I have been trying out JetBrains AppCode, a new IDE for Apple’s Objective C. The company is best known for its IntelliJ IDE for Java, and AppCode essentially takes the same core IDE and reworks it for Objective C. AppCode is itself a Java application, but unless you have a religious objection to this I doubt you will find it a problem: I found it perfectly snappy and responsive on my machine, a 2.3 Ghz Core i5 with 8GB RAM.
Installation was a snap, as Mac users expect.
One thing I discovered immediately is that AppCode is not a replacement for Xcode, the official Apple IDE. The Apple SDKs are delivered with Xcode, and AppCode requires it. An AppCode project is also an Xcode project.
This is particularly important if you want to use Interface Builder, the Xcode visual designer, since AppCode has no equivalent. Double-click the .xib file and it opens in Xcode. This is a disorientating at first, but in practice I found it convenient to be able to switch between the two IDEs.
So why bother with AppCode, when Xcode is free? It is certainly not essential, but my view is that tools which save time or improve quality are worth the investment. Whether AppCode will do this for you will depend on how you work and whether you have any frustrations with Xcode, which improved considerably in version 4. Out of the box, Xcode has integrated Git or Subversion source code control, unit test integration, refactoring including Rename, Extract, and Encapsulate, the aforementioned Interface Builder, and a ton of other features. Sticking with Xcode is a safe choice.
That said, AppCode feels leaner and less cluttered than Xcode. It also has many additional productivity features in the editor. JetBrains’ IDEs are well known for refactoring, and while AppCode is not as rich as IntelliJ IDEA in this respect, it does have a more than Xcode.
Another strong feature is code generation. Press Command + n in the editor, and a context-sensitive Generate menu offers various time-saving options. I like the way I can type a new method in an implementation file, press Alt + Enter, and select Declare method in the interface to add it automatically to the interface file; or type it first in the interface and have it implemented automatically. It pays to learn the keyboard shortcuts
Live templates let you type an abbreviation and expand it to a block of code, which you then tab through to edit. Type for, select the template, press tab, and AppCode will create a for loop; press tab again to edit the variable name and the number of iterations. You can customise and create your own Live templates in the AppCode Preferences dialog.

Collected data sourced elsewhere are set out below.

Relaxed crystal structures

Dy2Ti3O9 (Pnma), relaxed in r2SCAN:
{"group": "Pbnm", "cell": {"a": 5.239, "b": 5.347, "c": 23.777}, "sites": [["Dy", "8d", 0.9882, 0.0505, 0.0896], ["Ti", "4b", 0, 0.5, 0], ["Ti", "8d", 0.005, 0.5143, 0.1762], ["O", "8d", 0.0968, 0.4714, 0.0772], ["O", "8d", 0.6981, 0.2997, 0.0196], ["O", "8d", 0.7195, 0.28, 0.1462], ["O", "8d", 0.2915, 0.7126, 0.1689], ["O", "4c", 0.932, 0.5234, 0.25]]}

DyTi2O5 (Pbam), relaxed in r2SCAN:
{"group": "Pbam", "cell": {"a": 7.408, "b": 8.599, "c": 5.793}, "sites": [["Dy", "4g", 0.1366, 0.1688, 0], ["Ti", "4f", 0, 0.5, 0.2391], ["Ti", "4h", 0.3839, 0.3532, 0.5], ["O", "4e", 0, 0, 0.2766], ["O", "4g", 0.1754, 0.4398, 0], ["O", "4h", 0.1572, 0.4178, 0.5], ["O", "8i", 0.3878, 0.21, 0.2452]]}

DyTi2O5 (Pbam), no spin, relaxed in r2SCAN:
{"group": "Pbam", "cell": {"a": 7.485, "b": 8.57, "c": 5.747}, "sites": [["Dy", "4g", 0.14, 0.1683, 0], ["Ti", "4f", 0, 0.5, 0.2442], ["Ti", "4h", 0.3849, 0.3542, 0.5], ["O", "4e", 0, 0, 0.2741], ["O", "4g", 0.1745, 0.4397, 0], ["O", "4h", 0.1584, 0.4134, 0.5], ["O", "8i", 0.3893, 0.208, 0.2448]]}

TiO2 (P2/m), relaxed in r2SCAN:
{"group": "P2/m", "cell": {"a": 4.622, "b": 2.958, "c": 23.451, "beta": 90.75}, "sites": [["Ti", "1a", 0, 0, 0], ["Ti", "2n", 0.9708, 0.5, 0.1104], ["Ti", "2m", 0.4788, 0, 0.207], ["Ti", "2n", 0.9855, 0.5, 0.3049], ["Ti", "2m", 0.4928, 0, 0.4024], ["Ti", "1f", 0, 0.5, 0.5], ["O", "2n", 0.1957, 0.5, 0.0392], ["O", "2m", 0.7796, 0, 0.071], ["O", "2n", 0.6762, 0.5, 0.1692], ["O", "2m", 0.1838, 0, 0.1465], ["O", "2m", 0.7922, 0, 0.2666], ["O", "2n", 0.2895, 0.5, 0.2452], ["O", "2n", 0.6858, 0.5, 0.364], ["O", "2m", 0.1851, 0, 0.3432], ["O", "2m", 0.8042, 0, 0.4615], ["O", "2n", 0.3031, 0.5, 0.4409]]}

TiO2 (Cmmm), relaxed in r2SCAN:
{"group": "Cmmm", "cell": {"a": 12.982, "b": 13.158, "c": 2.931}, "sites": [["Ti", "4e", 0.25, 0.25, 0], ["Ti", "4h", 0.245, 0, 0.5], ["Ti", "4j", 0, 0.2609, 0.5], ["Ti", "2b", 0.5, 0, 0], ["O", "4g", 0.1605, 0, 0], ["O", "4g", 0.3562, 0, 0], ["O", "8p", 0.0944, 0.2361, 0], ["O", "8q", 0.2576, 0.1544, 0.5], ["O", "4j", 0, 0.3983, 0.5]]}

TiO2 (P2/m), relaxed in r2SCAN:
{"group": "P2/m", "cell": {"a": 16.549, "b": 2.951, "c": 16.654, "beta": 89.71}, "sites": [["Ti", "2n", 0.0435, 0.5, 0.2058], ["Ti", "2m", 0.0798, 0, 0.3943], ["Ti", "2n", 0.1166, 0.5, 0.5875], ["Ti", "2m", 0.153, 0, 0.7779], ["Ti", "2n", 0.1815, 0.5, 0.971], ["Ti", "2m", 0.2364, 0, 0.1562], ["Ti", "2n", 0.2706, 0.5, 0.3492], ["Ti", "2m", 0.3084, 0, 0.5414], ["Ti", "2n", 0.3451, 0.5, 0.7353], ["Ti", "2m", 0.3746, 0, 0.9272], ["Ti", "2n", 0.4279, 0.5, 0.1142], ["Ti", "2m", 0.4636, 0, 0.3074], ["Ti", "1h", 0.5, 0.5, 0.5], ["O", "2m", 0.1101, 0, 0.1739], ["O", "2m", 0.9643, 0, 0.2003], ["O", "2n", 0.0631, 0.5, 0.3118], ["O", "2n", 0.091, 0.5, 0.4629], ["O", "2m", 0.1893, 0, 0.5657], ["O", "2m", 0.039, 0, 0.5938], ["O", "2n", 0.1681, 0.5, 0.8474], ["O", "2n", 0.1357, 0.5, 0.6984], ["O", "2m", 0.1169, 0, 0.9804], ["O", "2m", 0.2672, 0, 0.9493], ["O", "2n", 0.2158, 0.5, 0.0831], ["O", "2n", 0.243, 0.5, 0.2328], ["O", "2m", 0.3436, 0, 0.3329], ["O", "2m", 0.1928, 0, 0.3651], ["O", "2n", 0.322, 0.5, 0.615], ["O", "2n", 0.2916, 0.5, 0.4654], ["O", "2m", 0.4202, 0, 0.7164], ["O", "2m", 0.2692, 0, 0.7473], ["O", "2n", 0.3999, 0.5, 0.9995], ["O", "2n", 0.368, 0.5, 0.8486], ["O", "2m", 0.4979, 0, 0.1015], ["O", "2m", 0.3476, 0, 0.1333], ["O", "2n", 0.4769, 0.5, 0.3834], ["O", "2n", 0.4469, 0.5, 0.2341], ["O", "2m", 0.5754, 0, 0.4845]]}

TiO2 (Cmmm), relaxed in r2SCAN:
{"group": "Cmmm", "cell": {"a": 12.975, "b": 39.334, "c": 2.95}, "sites": [["Ti", "4h", 0.244, 0, 0.5], ["Ti", "2b", 0.5, 0, 0], ["Ti", "4j", 0, 0.0894, 0.5], ["Ti", "8p", 0.2508, 0.0829, 0], ["Ti", "4j", 0, 0.4189, 0.5], ["Ti", "4i", 0, 0.1707, 0], ["Ti", "8q", 0.2497, 0.1663, 0.5], ["Ti", "4i", 0, 0.3355, 0], ["Ti", "4j", 0, 0.2538, 0.5], ["Ti", "4e", 0.25, 0.25, 0], ["O", "4g", 0.1595, 0, 0], ["O", "4g", 0.3532, 0, 0], ["O", "8p", 0.0945, 0.0814, 0], ["O", "8q", 0.2511, 0.0522, 0.5], ["O", "8q", 0.2457, 0.1167, 0.5], ["O", "4j", 0, 0.4665, 0.5], ["O", "8p", 0.4022, 0.0843, 0], ["O", "4j", 0, 0.1351, 0.5], ["O", "4j", 0, 0.2001, 0.5], ["O", "8p", 0.1504, 0.1675, 0], ["O", "8p", 0.3472, 0.1665, 0], ["O", "4j", 0, 0.3658, 0.5], ["O", "4j", 0, 0.3015, 0.5], ["O", "8p", 0.0972, 0.2506, 0], ["O", "8q", 0.2495, 0.2175, 0.5]]}

TiO2 (P2/m), relaxed in r2SCAN:
{"group": "P2/m", "cell": {"a": 10.319, "b": 2.951, "c": 26.793, "beta": 93.9}, "sites": [["Ti", "2n", 0.3366, 0.5, 0.0418], ["Ti", "2m", 0.6389, 0, 0.0798], ["Ti", "2n", 0.9502, 0.5, 0.1099], ["Ti", "2m", 0.2456, 0, 0.1561], ["Ti", "2n", 0.5541, 0.5, 0.1944], ["Ti", "2m", 0.8624, 0, 0.2251], ["Ti", "2n", 0.1623, 0.5, 0.2702], ["Ti", "2m", 0.4671, 0, 0.3105], ["Ti", "2n", 0.7773, 0.5, 0.3431], ["Ti", "2m", 0.0812, 0, 0.3853], ["Ti", "2n", 0.3872, 0.5, 0.4254], ["Ti", "2m", 0.6965, 0, 0.4581], ["Ti", "1f", 0, 0.5, 0.5], ["O", "2m", 0.3274, 0, 0.9938], ["O", "2m", 0.2821, 0, 0.0821], ["O", "2n", 0.5072, 0.5, 0.0605], ["O", "2n", 0.7485, 0.5, 0.0905], ["O", "2m", 0.9688, 0, 0.0707], ["O", "2m", 0.9044, 0, 0.1603], ["O", "2n", 0.1258, 0.5, 0.1394], ["O", "2n", 0.3646, 0.5, 0.1675], ["O", "2m", 0.582, 0, 0.1457], ["O", "2m", 0.5182, 0, 0.2363], ["O", "2n", 0.7361, 0.5, 0.2152], ["O", "2n", 0.9773, 0.5, 0.2456], ["O", "2m", 0.1957, 0, 0.2243], ["O", "2m", 0.132, 0, 0.3143], ["O", "2n", 0.3492, 0.5, 0.2923], ["O", "2n", 0.588, 0.5, 0.3223], ["O", "2m", 0.8064, 0, 0.3011], ["O", "2m", 0.7439, 0, 0.3912], ["O", "2n", 0.9627, 0.5, 0.3692], ["O", "2n", 0.2008, 0.5, 0.4], ["O", "2m", 0.4189, 0, 0.3778], ["O", "2m", 0.3567, 0, 0.4681], ["O", "2n", 0.5745, 0.5, 0.4463], ["O", "2n", 0.8138, 0.5, 0.4768], ["O", "2m", 0.0311, 0, 0.4549]]}

TiO2 (P2/m), relaxed in r2SCAN:
{"group": "P2/m", "cell": {"a": 19.458, "b": 2.95, "c": 14.611, "beta": 116.35}, "sites": [["Ti", "2n", 0.1598, 0.5, 0.0004], ["Ti", "2m", 0.331, 0, 0.0066], ["Ti", "1e", 0.5, 0.5, 0], ["Ti", "2n", 0.0889, 0.5, 0.2675], ["Ti", "2m", 0.2498, 0, 0.2491], ["Ti", "2n", 0.4175, 0.5, 0.252], ["Ti", "2m", 0.5834, 0, 0.25], ["Ti", "2n", 0.7455, 0.5, 0.2372], ["Ti", "2m", 0.9155, 0, 0.2483], ["Ti", "2m", 0.1709, 0, 0.5121], ["Ti", "2n", 0.3331, 0.5, 0.5], ["Ti", "1f", 0, 0.5, 0.5], ["Ti", "1g", 0.5, 0, 0.5], ["O", "2m", 0.1043, 0, 0.0005], ["O", "2m", 0.2351, 0, 0.0015], ["O", "2n", 0.368, 0.5, 0.1018], ["O", "2n", 0.3023, 0.5, 0.9044], ["O", "2m", 0.4353, 0, 0.0007], ["O", "2m", 0.1438, 0, 0.2432], ["O", "2m", 0.0177, 0, 0.2426], ["O", "2n", 0.2186, 0.5, 0.155], ["O", "2n", 0.2796, 0.5, 0.3488], ["O", "2m", 0.3522, 0, 0.2533], ["O", "2m", 0.4826, 0, 0.253], ["O", "2n", 0.5515, 0.5, 0.1549], ["O", "2n", 0.6172, 0.5, 0.3493], ["O", "2m", 0.6854, 0, 0.2494], ["O", "2m", 0.815, 0, 0.2492], ["O", "2n", 0.8843, 0.5, 0.154], ["O", "2n", 0.9518, 0.5, 0.3483], ["O", "2n", 0.1341, 0.5, 0.4047], ["O", "2n", 0.1994, 0.5, 0.5997], ["O", "2m", 0.2668, 0, 0.5013], ["O", "2m", 0.3973, 0, 0.4987], ["O", "2m", 0.0663, 0, 0.5023], ["O", "2n", 0.4682, 0.5, 0.4035]]}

There are also a ton of performance tools in AppCode [update: note these are links to Xcode tools]. Choose Profile from the Run menu and choose what you want to analyse:
then run your app
You can also do static analysis according to customisable rules.
There is a debugger which works as you would expect including stack trace and variable inspection.
The best thing I can say about AppCode is that it is a pleasure to use. It does not throw up unnecessary dialogs, it works logically, and the tools are easy to use and configure. I have not always found this to be the case with Xcode, and if you spend a significant amount of your time on Objective C development then I recommend grabbing the trial download to discover if it will speed your work.